From 1980-84, I attended The Evergreen State College, in Olympia Washington. The college gave me a foundation of independent thinking that I use to this day. For a few years I became the go-to artist for the college, creating many posters and illustrations. It was the start of my career as a freelance artist.
I enjoy the collaborative process of the many freelance assignments I've been involved in. I appreciate that my art has a use and a function out there in the greater world.
A few common questions and their answers...
Q: How do you get your ideas?
A: Often while travelling. I look for a lively place that calls out to be drawn. I gravitate toward unique buildings and locations. Often there are some unique characters inhabiting these places.
Q: Do you use a computer/photographs?
A: The computer and photographs are useful tools. I mostly work from my sketchbook and memory. I often use photos to jog my memory or give me a sense of an overall layout.
Q: Did you go to art school?
A: I've taken plenty of drawing classes, but I've drawn way more on my own. A personal style emerges over time, built on experiences and influences. Today I continue to learn more. I draw whenever I can.

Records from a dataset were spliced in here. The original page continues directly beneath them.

Computed values

Within DFT-r2SCAN, Sr$_{2}$SnO(PO$_{4}$)$_{2}$ in C2/c is found to have a tin 5s occupation number per atom of 0.7, a band center ε_5s − E$_{VBM}$ of occupied Sn states of -7.19 eV, a tin 5p occupation number per atom of 0.9, a band center ε_5p − E$_{VBM}$ of occupied Sn states of -4.75 eV, a phosphorus 3p occupation number per atom of 1.1 and a band center ε_3p − E$_{VBM}$ of occupied P states of -4.77 eV.
Co4SnSb12 in Im-3 was studied in DFT-r2SCAN, where its antimony 5s occupation number per atom equals 1.7, its occupied Sb 5s band center relative to the Fermi level equals -9.54 eV, its antimony 5p occupation number per atom equals 3.3 and its occupied Sb 5p band center relative to the Fermi level equals -3.47 eV.
Ba5Si2Bi in I4/mcm was studied in DFT-r2SCAN, where its bismuth 6p occupation number per atom equals 4.9 and its occupied Bi 6p band center relative to the Fermi level equals -2.09 eV.
Tl$_{3}$NpTi$_{2}$Te$_{6}$ in C2/m was studied in r²SCAN+rVV10, where its thallium 6s occupation number per atom equals 1.9, its occupied Tl 6s band center relative to the Fermi level equals -5.71 eV, its thallium 6p occupation number per atom equals 1.1, its neptunium 6d occupation number per atom equals 2.1, its neptunium 5f occupation number per atom equals 4.2 and its occupied Np 5f band center relative to the Fermi level equals -1.00 eV.
SrNi2O4 in P21/m was studied in r²SCAN+U, where its nickel 3d occupation number per atom equals 8.1, its band center ε_3d − E$_{VBM}$ of occupied Ni states equals -3.80 eV, its oxygen 2p occupation number per atom equals 5.1 and its band center ε_2p − E$_{VBM}$ of occupied O states equals -3.42 eV.
ErNiGe$_{2}$ in Immm was studied in DFT-r2SCAN, where its erbium 5d occupation number per atom equals 2.3, its occupied Er 5d band center relative to the Fermi level equals -3.19 eV, its nickel 3d occupation number per atom equals 8.9, its occupied Ni 3d band center relative to the Fermi level equals -2.47 eV, its germanium 4s occupation number per atom equals 1.4 and its occupied Ge 4s band center relative to the Fermi level equals -9.08 eV.
Ru$_{2}$AlSn in P4/mmm was studied in DFT-r2SCAN, where its ruthenium 4d occupation number per atom equals 7.7, its occupied Ru 4d band center relative to the Fermi level equals -2.10 eV, its aluminum 3p occupation number per atom equals 2.0, its occupied Al 3p band center relative to the Fermi level equals -3.73 eV, its tin 5s occupation number per atom equals 1.1 and its occupied Sn 5s band center relative to the Fermi level equals -8.86 eV.
Na$_{2}$SrLaF$_{8}$ in I$\bar{4}$m2 was studied in DFT-r2SCAN, where its lanthanum 5d occupation number per atom equals 0.9, its occupied La 5d band center relative to the Fermi level equals -1.77 eV, its lanthanum 4f occupation number per atom equals 0.2, its occupied La 4f band center relative to the Fermi level equals -0.92 eV, its fluorine 2p occupation number per atom equals 5.6 and its occupied F 2p band center relative to the Fermi level equals -1.03 eV.
Within DFT-r2SCAN, ScSbO$_{3}$ in C2/c is found to have a scandium 3d occupation number per atom of 1.1, a band center ε_3d − E$_{VBM}$ of occupied Sc states of -3.22 eV, an antimony 5s occupation number per atom of 1.5, a band center ε_5s − E$_{VBM}$ of occupied Sb states of -5.77 eV, an antimony 5p occupation number per atom of 1.5 and a band center ε_5p − E$_{VBM}$ of occupied Sb states of -3.35 eV.
Within DFT-r2SCAN, Sc$_{2}$RuGa$_{3}$ in P6$_{3}$/mmc is found to have a gallium 4p occupation number per atom of 2.4 and an occupied Ga 4p band center relative to the Fermi level of -3.40 eV.
SrMgPdZn in R3m was studied in DFT-r2SCAN, where its palladium 4d occupation number per atom equals 9.7, its occupied Pd 4d band center relative to the Fermi level equals -3.10 eV, its zinc 3d occupation number per atom equals 10 and its occupied Zn 3d band center relative to the Fermi level equals -7.51 eV.
LaAu$_{4}$InAl$_{2}$ in R$\bar{3}$m was studied in DFT-r2SCAN, where its indium 5s occupation number per atom equals 1.3, its occupied In 5s band center relative to the Fermi level equals -5.49 eV, its indium 5p occupation number per atom equals 2.2, its occupied In 5p band center relative to the Fermi level equals -3.56 eV, its aluminum 3p occupation number per atom equals 2.3 and its occupied Al 3p band center relative to the Fermi level equals -3.83 eV.
CsDyZnSe3 in Cmcm was studied in r²SCAN+rVV10, where its cesium 5p occupation number per atom equals 6.0, its band center ε_5p − E$_{VBM}$ of occupied Cs states equals -7.94 eV, its dysprosium 5d occupation number per atom equals 1.9, its zinc 3d occupation number per atom equals 10, its band center ε_3d − E$_{VBM}$ of occupied Zn states equals -6.43 eV and its selenium 4p occupation number per atom equals 4.9.
Within r²SCAN+U, Mg2FeAsO6 in R3 is found to have an oxygen 2p occupation number per atom of 5.2 and a band center ε_2p − E$_{VBM}$ of occupied O states of -2.48 eV.
Within r²SCAN+rVV10, Ba7ZnBi2O2 in I4/mmm is found to have a barium 5p occupation number per atom of 5.9, an occupied Ba 5p band center relative to the Fermi level of -14.54 eV, a zinc 3d occupation number per atom of 10, an occupied Zn 3d band center relative to the Fermi level of -6.98 eV, a bismuth 6s occupation number per atom of 1.8 and an occupied Bi 6s band center relative to the Fermi level of -10.61 eV.
Sr$_{3}$InGe$_{3}$ in C2/m was studied in DFT-r2SCAN, where its germanium 4p occupation number per atom equals 3.5 and its occupied Ge 4p band center relative to the Fermi level equals -2.28 eV.
Li$_{3}$Mn$_{2}$Cl$_{8}$ in C2/m was studied in r²SCAN+U, where its manganese 3d occupation number per atom equals 5.1, its occupied Mn 3d band center relative to the Fermi level equals -3.64 eV, its chlorine 3p occupation number per atom equals 5.6 and its occupied Cl 3p band center relative to the Fermi level equals -2.44 eV.
Within r²SCAN+rVV10, Tl$_{3}$PaSe$_{4}$ in Cmmm is found to have a selenium 4p occupation number per atom of 4.3 and a band center ε_4p − E$_{VBM}$ of occupied Se states of -2.62 eV.
Within DFT-r2SCAN, rhombohedral VWMnCo9 in #160 is found to have a cobalt 3d occupation number per atom of 7.8 and an occupied Co 3d band center relative to the Fermi level of -2.46 eV.
RbBa$_{2}$PuO$_{6}$ in P2$_{1}$/c was studied in r²SCAN+U, where its plutonium 5f occupation number per atom equals 4.7, its band center ε_5f − E$_{VBM}$ of occupied Pu states equals -1.64 eV, its oxygen 2p occupation number per atom equals 4.8 and its band center ε_2p − E$_{VBM}$ of occupied O states equals -1.65 eV.
Within DFT-r2SCAN, Mn2CrAl in P4/mmm is found to have a manganese 3d occupation number per atom of 5.6, an occupied Mn 3d band center relative to the Fermi level of -3.38 eV, a chromium 3d occupation number per atom of 5.0, an occupied Cr 3d band center relative to the Fermi level of -2.70 eV, an aluminum 3p occupation number per atom of 2.7 and an occupied Al 3p band center relative to the Fermi level of -3.73 eV.
Within r²SCAN+rVV10, AuBr$_{2}$Cl in P2$_{1}$/c is found to have a gold 5d occupation number per atom of 9.1, a band center ε_5d − E$_{VBM}$ of occupied Au states of -3.93 eV, a bromine 4p occupation number per atom of 5.2, a band center ε_4p − E$_{VBM}$ of occupied Br states of -2.05 eV, a chlorine 3p occupation number per atom of 5.4 and a band center ε_3p − E$_{VBM}$ of occupied Cl states of -1.81 eV.
Within DFT-r2SCAN, Y3P2Se in Immm is found to have an yttrium 4d occupation number per atom of 2.0, a phosphorus 3p occupation number per atom of 4.0, an occupied P 3p band center relative to the Fermi level of -3.19 eV, a selenium 4p occupation number per atom of 4.6 and an occupied Se 4p band center relative to the Fermi level of -4.75 eV.
C$_{4}$H$_{2}$N$_{2}$O$_{2}$STl$_{2}$ in P2$_{1}$/c was studied in r²SCAN+rVV10, where its sulfur 3p occupation number per atom equals 4.3 and its band center ε_3p − E$_{VBM}$ of occupied S states equals -2.11 eV.
Within r²SCAN+rVV10, C$_{8}$H$_{6}$BrN$_{3}$O$_{2}$ in P$\bar{1}$ is found to have a nitrogen 2p occupation number per atom of 3.4, a band center ε_2p − E$_{VBM}$ of occupied N states of -5.53 eV, a bromine 4p occupation number per atom of 5.0 and a band center ε_4p − E$_{VBM}$ of occupied Br states of -2.60 eV.
Within DFT-r2SCAN, Ho$_{5}$Si$_{3}$B in P6$_{3}$/mcm is found to have a holmium 5d occupation number per atom of 2.1, an occupied Ho 5d band center relative to the Fermi level of -2.18 eV, a silicon 3p occupation number per atom of 3.1, an occupied Si 3p band center relative to the Fermi level of -1.94 eV, a boron 2p occupation number per atom of 2.3 and an occupied B 2p band center relative to the Fermi level of -1.34 eV.
Within DFT-r2SCAN, Pd$_{3}$AgAu in C2/m is found to have a palladium 4d occupation number per atom of 9.4, an occupied Pd 4d band center relative to the Fermi level of -2.09 eV, a silver 4d occupation number per atom of 9.8, an occupied Ag 4d band center relative to the Fermi level of -4.20 eV, a gold 5d occupation number per atom of 9.7 and an occupied Au 5d band center relative to the Fermi level of -3.94 eV.
RuPtGa$_{2}$ in P4/mmm was studied in DFT-r2SCAN, where its gallium 4p occupation number per atom equals 2.1 and its occupied Ga 4p band center relative to the Fermi level equals -4.84 eV.
ThCdAsN in R$\bar{3}$m was studied in DFT-r2SCAN, where its thorium 6d occupation number per atom equals 1.8, its band center ε_6d − E$_{VBM}$ of occupied Th states equals -3.06 eV, its thorium 5f occupation number per atom equals 0.6, its band center ε_5f − E$_{VBM}$ of occupied Th states equals -1.96 eV, its cadmium 4d occupation number per atom equals 10 and its band center ε_4d − E$_{VBM}$ of occupied Cd states equals -8.98 eV.
NaCrHf$_{2}$F$_{11}$ in P$\bar{1}$ was studied in r²SCAN+U, where its chromium 3d occupation number per atom equals 4.2, its band center ε_3d − E$_{VBM}$ of occupied Cr states equals -1.62 eV, its hafnium 5d occupation number per atom equals 1.4, its band center ε_5d − E$_{VBM}$ of occupied Hf states equals -7.44 eV, its fluorine 2p occupation number per atom equals 5.6 and its band center ε_2p − E$_{VBM}$ of occupied F states equals -6.32 eV.
Ti$_{6}$VBi in Amm2 was studied in DFT-r2SCAN, where its titanium 3d occupation number per atom equals 3.0, its occupied Ti 3d band center relative to the Fermi level equals -1.25 eV, its vanadium 3d occupation number per atom equals 3.9, its occupied V 3d band center relative to the Fermi level equals -1.41 eV, its bismuth 6s occupation number per atom equals 1.6 and its occupied Bi 6s band center relative to the Fermi level equals -12.18 eV.
Rb$_{2}$Be$_{2}$Si$_{6}$O$_{15}$ in Cmc2$_{1}$ was studied in DFT-r2SCAN, where its rubidium 4p occupation number per atom equals 6.0, its band center ε_4p − E$_{VBM}$ of occupied Rb states equals -8.24 eV, its silicon 3p occupation number per atom equals 0.9, its band center ε_3p − E$_{VBM}$ of occupied Si states equals -4.81 eV, its oxygen 2p occupation number per atom equals 5.2 and its band center ε_2p − E$_{VBM}$ of occupied O states equals -2.89 eV.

Q: Can anyone learn to draw?
A: Often people have said to me, “I wish I could draw. I can’t draw a straight line.” As if it's a verdict already cast in stone. You have to give yourself a break. Maybe you can draw, or have some other creative talent. My work doesn't start out in a finished form. There are many scribbles, sketches and revisions. It all starts from somewhere. Who knows what talent can emerge in an encouraging environment?
Q: Who are your influences?
A: As a kid I was totally into Mad Magazine. Over the years, I've discovered many more great artists. My favorite artists were masters of the drawn line: Hokusai, Hirschfeld, Lautrec. (By the way...I aspire to draw like these greats...no way I'm in their league, of course!)
Q: Do you consider yourself a cartoonist?
A: I guess so. I've always drawn with a humorous line. Although I take into consideration creative aspects like good design and composition. It's a lot of good hard work.